One thing that's been bugging me recently is the lack of paying design jobs. I understand that people are hurting in this economy, and many people are taking pay cuts to stay on at places, and that some sacrifices have to be made, but...
Couldn't we at least have a few positions open up that are at least half-assed, when it comes to salary (as opposed to quarter-assed)?
I know many designers who make around half of what the national average is right now. That is an extremely uncomfortable place to be in, financially speaking. Even so, many positions opening now here in KC (at least where salary is posted in job search sites) have compensation listed that is beyond the pale.
Enough of this.
Between a job opening for a Creative Director paying $22,500 in Lee's Summit, and a design job that pays $10-15 per hour in the Crossroads Art District (yet requires five years of experience), I'd rather a.) take my chances in freelance , or b.) work at a Wal-Mart for an hourly rate. Depending on how reliable an employee you have been in the past, you might even make more there.
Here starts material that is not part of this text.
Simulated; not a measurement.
{"material": "amorphous SiO₂/largely crystalline HfO₂ with an oxide layer of 50% P and 50% W", "family": "dipole layers between amorphous silica and largely crystalline hafnia", "design": {"dopant": "W", "codopant": "P", "share": 50}, "added_cations_1e14_per_cm2": {"P": 3.63, "W": 3.63}, "method": "Learned potentials made this structure. NEP89 quenched the two films, and PET-MAD relaxed them, and then, with every mass set to 25 u, melted the middle of the stack at 5000 K, held it at 3200 K for 4.5 ps, cooled it to 1400 K in 9 ps and then to 100 K, and relaxed it. r²SCAN at 500 eV (PAW, Γ point, dipole correction) then relaxed it for up to 12 steps, towards 0.12 eV/Å. Atoms tagged 0 stayed where the potentials put them, and those tagged 2 moved as one body. The undoped stacks' and crystalline oxides' values were calculated beforehand in the DFT code, with the same PAW files. A threshold shift is the vacuum step of a blank, which is the same stack with a layer of HfO₂, less this stack's. In trials with P alone, no chain of bonds joined the silica to the hafnia in 3 of 16 cells. The shift of such a cell is that of two separate faces with the oxide between them, and not of a bonded gate stack.", "check_against_measurements": "This method missed its check: for six elements, differences between mean shifts were 0.32 V off, where 0.25 was allowed and predicting no change gives 0.44. That supports a large change's direction, and not its size. The other quantities are unchecked. No measured shift was compared for P. No measured shift was compared for W.", "limits": "There is no silicon channel, gate metal or fixed charge, and the layer was put at the interface by hand. The potentials have no explicit long-range electrostatics. PET-MAD's energies favour large dipoles more than r²SCAN's do, so it probably exaggerates differences between layers. The slab's free faces can set its gap. The melt's height is fixed by an assumed volume for each oxide, which the added thickness mostly repeats.", "note": "This is one small glass. Its step scatters from glass to glass by 0.6 to 1.2 V, depending on the layer, so only the mean of many is a prediction. A state's shares are as the DFT code divides it among the atoms, and another division would give other shares.", "zero_of_the_shifts": "The blank only adds HfO₂ to HfO₂, which should shift nothing, yet its vacuum step lies 0.26 ± 0.05 V from that of the stack with no layer, for an unknown cause. So the zero of these shifts is unsure by about that much, and those from the blank were mostly more negative than the measured ones.", "threshold_shift_of_all_cells_V": {"mean": -0.335, "standard_error": 0.097, "cells": 124, "mean_from_the_stack_with_no_layer": -0.058}, "r2SCAN": {"vacuum_step_hafnia_less_silica_eV": -1.19, "slab_gap_eV": 2.537, "highest_filled_state_shares": {"Si": 0.0, "O": 0.96, "Hf": 0.04, "W": 0.0, "P": 0.0}, "lowest_empty_state_shares": {"Si": 0.0, "O": 0.4, "Hf": 0.04, "W": 0.56, "P": 0.01}, "threshold_shift_V": -1.212, "largest_force_left_eV_per_angstrom": 0.114, "dopants": {"P": {"effective_coordination_number": 3.93, "oxygen_bond_angstrom": 1.541, "share_of_its_oxygens_on_Si": 0.25, "share_of_its_oxygens_on_Hf": 0.5}, "W": {"effective_coordination_number": 4.49, "oxygen_bond_angstrom": 1.833, "share_of_its_oxygens_on_Si": 0.05, "share_of_its_oxygens_on_Hf": 0.63}}, "Si_O_Si_bridges": 44, "oxygens_on_one_Si": 8, "O_O_bonds": 0}, "structure_from_the_learned_potentials": {"cell_angstrom": [10.5, 10.5, 30.0], "elements": "Si O O O O O Si Si Si O O Si O O O O Si O Si O O Si Si O O O Si O O Si O O Si Si O Si O Si O O Si Si Si O O O O O Si O O O O O O O O O Si O O O Si O Si O Si O O O Si O Hf Hf Hf O O O O O O O O O O O O Hf Hf Hf O O Hf Hf Hf O Hf Hf O Hf Hf O O O O O Hf O O O Hf Hf O Hf O O O Hf O Hf O O O O O O O O Hf O O O O O O Hf Hf Hf O Hf O O O O O W O O O O O O O O O P O O O O O W P O W O O P O O P W O O", "tags": "111000101110100101011000000101000111100011001001010100101011011010010101222211222112211111121122212121211122111121112212211112222212212122211122111111111111111111111111111111", "positions_angstrom": [[9.346, 6.239, 10.948], [8.962, 5.366, 9.643], [4.254, 8.813, 11.691], [1.648, 9.165, 5.39], [3.771, 7.743, 5.012], [7.476, 1.032, 5.653], [4.456, 2.368, 12.15], [8.667, 5.42, 8.066], [7.831, 5.112, 13.487], [5.846, 2.565, 11.414], [6.323, 4.576, 10.122], [5.131, 8.196, 5.799], [0.458, 6.183, 13.716], [7.151, 5.95, 7.946], [3.136, 3.356, 6.955], [4.394, 5.96, 11.317], [9.757, 3.975, 6.044], [8.809, 5.367, 12.22], [4.71, 3.02, 6.927], [0.48, 0.087, 12.454], [1.848, 4.104, 9.307], [0.182, 9.459, 6.006], [2.316, 7.725, 5.708], [6.136, 0.165, 7.675], [9.752, 8.157, 5.668], [8.655, 4.036, 7.232], [6.038, 0.501, 6.115], [4.227, 0.793, 12.46], [9.465, 2.635, 5.238], [1.972, 3.497, 10.825], [4.958, 1.707, 5.989], [1.26, 6.576, 5.289], [10.224, 6.617, 5.854], [3.623, 7.384, 11.229], [4.346, 3.162, 13.566], [6.068, 2.973, 9.826], [7.355, 9.2, 12.664], [5.891, 5.716, 6.957], [1.317, 1.88, 8.257], [0.708, 3.971, 6.761], [6.379, 0.281, 9.265], [5.985, 5.73, 11.257], [0.189, 0.71, 8.416], [9.818, 6.382, 7.425], [8.911, 7.8, 10.985], [0.458, 9.828, 7.582], [9.933, 0.17, 5.29], [7.107, 1.741, 9.51], [9.016, 1.282, 6.006], [4.892, 0.219, 9.959], [6.062, 6.858, 5.783], [0.019, 0.3, 9.968], [9.345, 1.273, 7.627], [4.539, 5.926, 7.849], [3.385, 7.615, 9.643], [2.402, 7.455, 7.318], [0.43, 6.319, 11.001], [9.585, 5.311, 5.115], [3.933, 10.31, 11.193], [1.808, 4.526, 12.046], [4.741, 8.423, 7.37], [6.515, 7.217, 10.868], [1.27, 6.049, 12.35], [5.104, 2.772, 8.472], [7.474, 8.517, 11.174], [5.697, 9.625, 5.292], [1.774, 3.389, 7.826], [3.448, 2.889, 11.006], [5.662, 4.224, 6.357], [2.414, 7.178, 12.257], [3.788, 7.325, 8.125], [7.244, 9.61, 9.984], [4.365, 4.463, 24.548], [7.865, 9.716, 24.566], [6.115, 1.799, 23.452], [7.865, 0.684, 23.174], [2.539, 7.474, 21.346], [0.905, 10.182, 20.487], [6.116, 8.421, 24.936], [4.366, 3.21, 22.963], [7.868, 8.465, 22.981], [5.918, 6.837, 15.216], [5.792, 7.086, 21.158], [6.113, 5.61, 24.981], [6.112, 0.364, 24.988], [6.223, 1.874, 21.321], [9.016, 4.432, 19.75], [7.254, 10.143, 14.414], [4.274, 8.257, 20.85], [0.113, 5.271, 15.439], [4.064, 7.205, 19.107], [4.365, 0.683, 23.166], [9.548, 3.381, 18.01], [0.902, 1.573, 20.705], [4.364, 9.717, 24.563], [0.864, 0.684, 23.167], [0.865, 4.464, 24.554], [2.462, 3.412, 18.164], [4.367, 8.462, 22.98], [7.829, 3.109, 20.84], [7.863, 4.463, 24.552], [1.942, 1.867, 14.453], [2.615, 0.367, 24.984], [4.664, 0.044, 17.758], [5.07, 2.285, 18.909], [2.522, 9.235, 18.14], [2.616, 7.053, 23.461], [9.611, 3.171, 24.927], [7.228, 10.193, 18.528], [3.816, 7.803, 16.329], [9.304, 6.512, 19.207], [0.74, 8.272, 20.798], [9.618, 8.423, 24.937], [5.585, 5.803, 19.366], [9.79, 6.952, 21.192], [2.743, 1.999, 21.344], [7.865, 5.938, 23.168], [9.614, 1.802, 23.456], [6.384, 1.467, 16.361], [9.616, 7.054, 23.462], [2.617, 5.612, 24.981], [3.934, 10.092, 20.046], [9.51, 1.958, 21.298], [6.074, 5.103, 17.559], [8.442, 1.306, 14.24], [2.616, 3.171, 24.919], [0.86, 3.211, 22.97], [9.616, 0.366, 24.988], [2.615, 1.8, 23.45], [7.864, 3.211, 22.966], [2.105, 4.661, 14.879], [9.615, 5.611, 24.982], [0.866, 5.936, 23.167], [2.859, 5.461, 17.61], [0.865, 8.462, 22.98], [7.348, 6.331, 16.72], [0.865, 9.718, 24.562], [6.116, 7.054, 23.46], [6.114, 3.169, 24.921], [4.526, 2.942, 20.855], [1.114, 7.121, 19.025], [3.557, 2.864, 16.534], [4.366, 5.936, 23.163], [2.615, 8.424, 24.934], [7.612, 3.548, 14.0], [6.267, 1.249, 18.06], [2.377, 0.093, 10.717], [5.502, 9.33, 15.124], [7.4, 6.63, 19.03], [10.029, 3.471, 14.411], [9.451, 8.699, 19.393], [9.24, 5.248, 17.316], [9.93, 0.198, 17.654], [6.394, 5.398, 12.797], [3.576, 4.241, 19.662], [0.957, 0.634, 11.201], [0.991, 2.215, 11.108], [2.59, 1.228, 18.666], [0.803, 3.862, 16.955], [6.178, 8.042, 17.234], [9.046, 7.607, 17.28], [2.433, 7.17, 17.636], [8.733, 2.726, 14.745], [1.17, 6.931, 16.396], [8.784, 9.428, 17.804], [8.626, 2.761, 16.274], [8.216, 9.507, 15.923], [3.386, 10.407, 18.623], [0.708, 2.863, 19.192], [6.131, 4.326, 20.64], [5.304, 8.038, 15.959], [2.989, 3.139, 14.843], [7.744, 2.276, 18.82], [8.412, 5.796, 14.868]]}, "structure_after_r2SCAN": {"cell_angstrom": [10.5, 10.5, 30.0], "elements": "Si O O O O O Si Si Si O O Si O O O O Si O Si O O Si Si O O O Si O O Si O O Si Si O Si O Si O O Si Si Si O O O O O Si O O O O O O O O O Si O O O Si O Si O Si O O O Si O Hf Hf Hf O O O O O O O O O O O O Hf Hf Hf O O Hf Hf Hf O Hf Hf O Hf Hf O O O O O Hf O O O Hf Hf O Hf O O O Hf O Hf O O O O O O O O Hf O O O O O O Hf Hf Hf O Hf O O O O O W O O O O O O O O O P O O O O O W P O W O O P O O P W O O", "tags": "111000101110100101011000000101000111100011001001010100101011011010010101222211222112211111121122212121211122111121112212211112222212212122211122111111111111111111111111111111", "positions_angstrom": [[9.406, 6.178, 10.895], [9.0, 5.299, 9.611], [4.277, 8.773, 11.694], [1.648, 9.165, 5.39], [3.771, 7.743, 5.012], [7.476, 1.032, 5.653], [4.539, 2.337, 12.091], [8.667, 5.42, 8.066], [7.844, 4.918, 13.29], [5.915, 2.565, 11.355], [6.348, 4.55, 10.003], [5.131, 8.196, 5.799], [0.411, 6.092, 13.598], [7.151, 5.95, 7.946], [3.136, 3.356, 6.955], [4.405, 5.927, 11.231], [9.757, 3.975, 6.044], [8.884, 5.229, 12.104], [4.71, 3.02, 6.927], [0.475, 0.02, 12.428], [1.875, 4.083, 9.305], [0.182, 9.459, 6.006], [2.316, 7.725, 5.708], [6.136, 0.165, 7.675], [9.752, 8.157, 5.668], [8.655, 4.036, 7.232], [6.038, 0.501, 6.115], [4.353, 0.763, 12.445], [9.465, 2.635, 5.238], [2.019, 3.436, 10.801], [4.958, 1.707, 5.989], [1.26, 6.576, 5.289], [10.224, 6.617, 5.854], [3.64, 7.356, 11.212], [4.436, 3.171, 13.481], [6.116, 2.948, 9.768], [7.303, 9.123, 12.547], [5.891, 5.716, 6.957], [1.317, 1.88, 8.257], [0.708, 3.971, 6.761], [6.417, 0.252, 9.249], [5.992, 5.702, 11.118], [0.189, 0.71, 8.416], [9.818, 6.382, 7.425], [8.928, 7.721, 10.947], [0.458, 9.828, 7.582], [9.933, 0.17, 5.29], [7.146, 1.713, 9.464], [9.016, 1.282, 6.006], [4.941, 0.176, 9.963], [6.062, 6.858, 5.783], [0.058, 0.273, 9.959], [9.345, 1.273, 7.627], [4.539, 5.926, 7.849], [3.375, 7.627, 9.637], [2.402, 7.455, 7.318], [0.491, 6.278, 10.92], [9.585, 5.311, 5.115], [3.981, 10.274, 11.199], [1.869, 4.484, 12.002], [4.741, 8.423, 7.37], [6.515, 7.184, 10.723], [1.302, 5.997, 12.285], [5.104, 2.772, 8.472], [7.492, 8.456, 11.077], [5.697, 9.625, 5.292], [1.774, 3.389, 7.826], [3.488, 2.806, 10.966], [5.662, 4.224, 6.357], [2.448, 7.125, 12.253], [3.788, 7.325, 8.125], [7.307, 9.563, 9.893], [4.312, 3.96, 24.207], [7.812, 9.212, 24.226], [6.061, 1.295, 23.111], [7.812, 0.18, 22.833], [2.508, 7.054, 21.02], [0.932, 9.743, 20.146], [6.063, 7.918, 24.595], [4.312, 2.707, 22.623], [7.815, 7.962, 22.64], [5.868, 6.51, 14.963], [5.691, 6.603, 20.836], [6.059, 5.107, 24.64], [6.058, -0.139, 24.647], [6.17, 1.38, 20.967], [8.951, 4.015, 19.485], [7.18, 10.019, 14.324], [4.236, 7.855, 20.53], [0.055, 5.063, 15.244], [4.007, 6.826, 18.796], [4.312, 0.179, 22.825], [9.503, 3.03, 17.73], [0.851, 1.134, 20.375], [4.311, 9.214, 24.222], [0.811, 0.181, 22.826], [0.811, 3.961, 24.213], [2.38, 3.091, 17.884], [4.314, 7.959, 22.639], [7.778, 2.644, 20.514], [7.81, 3.959, 24.211], [1.965, 1.828, 13.998], [2.561, -0.136, 24.643], [4.656, -0.3, 17.403], [5.098, 1.928, 18.519], [2.515, 8.903, 17.804], [2.563, 6.55, 23.12], [9.558, 2.668, 24.586], [7.17, 9.858, 18.289], [3.778, 7.447, 16.044], [9.184, 6.118, 18.947], [0.692, 7.85, 20.504], [9.564, 7.92, 24.596], [5.442, 5.316, 19.091], [9.747, 6.499, 20.896], [2.693, 1.548, 21.011], [7.812, 5.435, 22.827], [9.561, 1.298, 23.115], [6.406, 1.024, 15.928], [9.563, 6.551, 23.121], [2.563, 5.108, 24.64], [3.97, 9.709, 19.703], [9.447, 1.47, 20.956], [5.957, 4.708, 17.259], [8.486, 1.087, 13.944], [2.563, 2.668, 24.578], [0.807, 2.708, 22.629], [9.562, -0.137, 24.647], [2.562, 1.297, 23.109], [7.811, 2.708, 22.626], [2.071, 4.543, 14.726], [9.561, 5.108, 24.641], [0.813, 5.432, 22.827], [2.804, 5.116, 17.336], [0.812, 7.958, 22.639], [7.244, 5.977, 16.498], [0.811, 9.215, 24.222], [6.062, 6.55, 23.119], [6.06, 2.666, 24.58], [4.489, 2.452, 20.521], [1.088, 6.783, 18.742], [3.464, 2.522, 16.283], [4.313, 5.433, 22.822], [2.562, 7.92, 24.593], [7.618, 3.333, 13.71], [6.252, 0.872, 17.671], [2.423, 0.076, 10.75], [5.452, 9.012, 14.892], [7.285, 6.182, 18.744], [10.031, 3.271, 14.147], [9.348, 8.312, 19.186], [9.193, 4.921, 17.094], [9.932, -0.191, 17.484], [6.44, 5.317, 12.621], [3.595, 3.848, 19.37], [0.982, 0.596, 11.202], [1.02, 2.175, 11.106], [2.614, 0.876, 18.374], [0.744, 3.552, 16.69], [6.128, 7.716, 16.981], [8.968, 7.266, 17.045], [2.412, 6.846, 17.372], [8.743, 2.504, 14.444], [1.116, 6.687, 16.161], [8.743, 9.072, 17.591], [8.583, 2.513, 15.971], [8.208, 9.243, 15.712], [3.393, 10.053, 18.3], [0.662, 2.456, 18.888], [6.085, 3.847, 20.347], [5.263, 7.716, 15.696], [2.972, 3.036, 14.622], [7.72, 1.892, 18.448], [8.391, 5.541, 14.7]]}, "run_times": ["melt and quench of 2 cells with the learned potential PET-MAD, 64 runs (174 atoms): 2,220 to 6,675 s each on 4 vCPUs (AMD EPYC, Intel Xeon).", "r²SCAN relaxation, 128 runs (174 atoms): 137 to 687 s each on 16 vCPUs (AMD EPYC, Intel Xeon).", "HSE06 single point, 4 runs (174 atoms): 412 to 804 s each on 16 vCPUs (AMD EPYC, Intel Xeon)."]}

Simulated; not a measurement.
{"formula": "GdAg2O4", "space_group": "C2/c", "property": "band gap", "method": {"name": "HSE06, without phonons or spin–orbit coupling", "program": "dft", "known_error": "We have no test on such magnets, and in our tests on 44 magnetic insulators of 3d metals HSE06 missed the measured gap by 0.7 eV on average."}, "notes": ["Whether the gap is direct is judged in the zone of the magnetic cell, which is twice as large as the crystal's primitive cell and folds its bands.", "HSE06 with spin–orbit coupling isn't set up here for magnets.", "The remaining notes are on the crystal's structure and ground state.", "r²SCAN can choose the wrong magnetic order, or give one to a crystal that really has none."], "caution": "The crystal's structure or ground state is in some doubt; see the notes after the results.", "structure": {"cell": {"a": 8.245, "b": 10.126, "c": 5.911, "beta": 133.16}, "sites": [["Ag", "4a", 0, 0, 0], ["Ag", "4c", 0.25, 0.25, 0], ["Gd", "4e", 0, 0.3753, 0.25], ["O", "8f", 0.1663, 0.1832, 0.2274], ["O", "8f", 0.1882, 0.4282, 0.0812]], "relaxed_in": "r²SCAN", "starting_structure": "a guess, made by putting other elements into another crystal's structure, and relaxing or resizing it with learned potentials"}, "values": {"band_gap_eV": 1.64, "gap_type": "indirect", "least_direct_gap_eV": 1.73, "band_gap_with_spin_orbit_eV": null}, "ground_state": {"method": "r²SCAN", "program": "dft", "energy_above_hull_meV_per_atom": 0, "band_gap_eV": 0.5, "magnetic_order": "antiferromagnetic", "kind_of_order_is_decided_in_this_method": false}, "notes_on_the_results": {"notes": ["The remaining notes are on the crystal's structure and ground state.", "The magnetic order is undecided, since the lowest states are too close to rank with confidence.", "The gap depends on the order: in r²SCAN and on the same k-points, another state, with a net moment of 7.0 μB per formula unit, has a gap that is 0.08 eV narrower."]}, "run_times": {"this_property": ["HSE06 single point with band energies (28 atoms, 18 k-points, bands at 8 k-points, spin-polarised): 86 s on 16 vCPUs (Intel Xeon)."]}}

Personally, I prefer the freelance option. Print has been dying for a while, which means many designers are going to have to branch out to the web (if they haven't already), and they will need to learn a whole new ballgame, much like they did when desktop publishing became the norm. They will have to know coding in as many languages as they can. Computer Science and Graphic Design will become double majors in much greater frequency than even now.
But, if you want to survive in the design field (and are neither juiced in at an agency nor a Design God or Goddess Who Walks Among Us), this will become necessary.
Then again, maybe freelancing is the way to go for all markets, outside of design, as the "traditional" (at least for the past twenty years) means of doing business doesn't seem to offer that much anymore. The one thing regular employment offers is security. But how has that been going so far? Security of job, retirement fund, benefits, etc., have all been challenged and shaken to the core over the past year.
There is no job security. There is no foolproof retirement plan. Benefits aren't all they're cracked up to be, depending on where you work and what kind of health care plan you have.
So, please, tell me again, why should I be clamoring for the chance to earn college-part-time-level income from a company that would cut me before it thought of cutting perks in the executive washroom?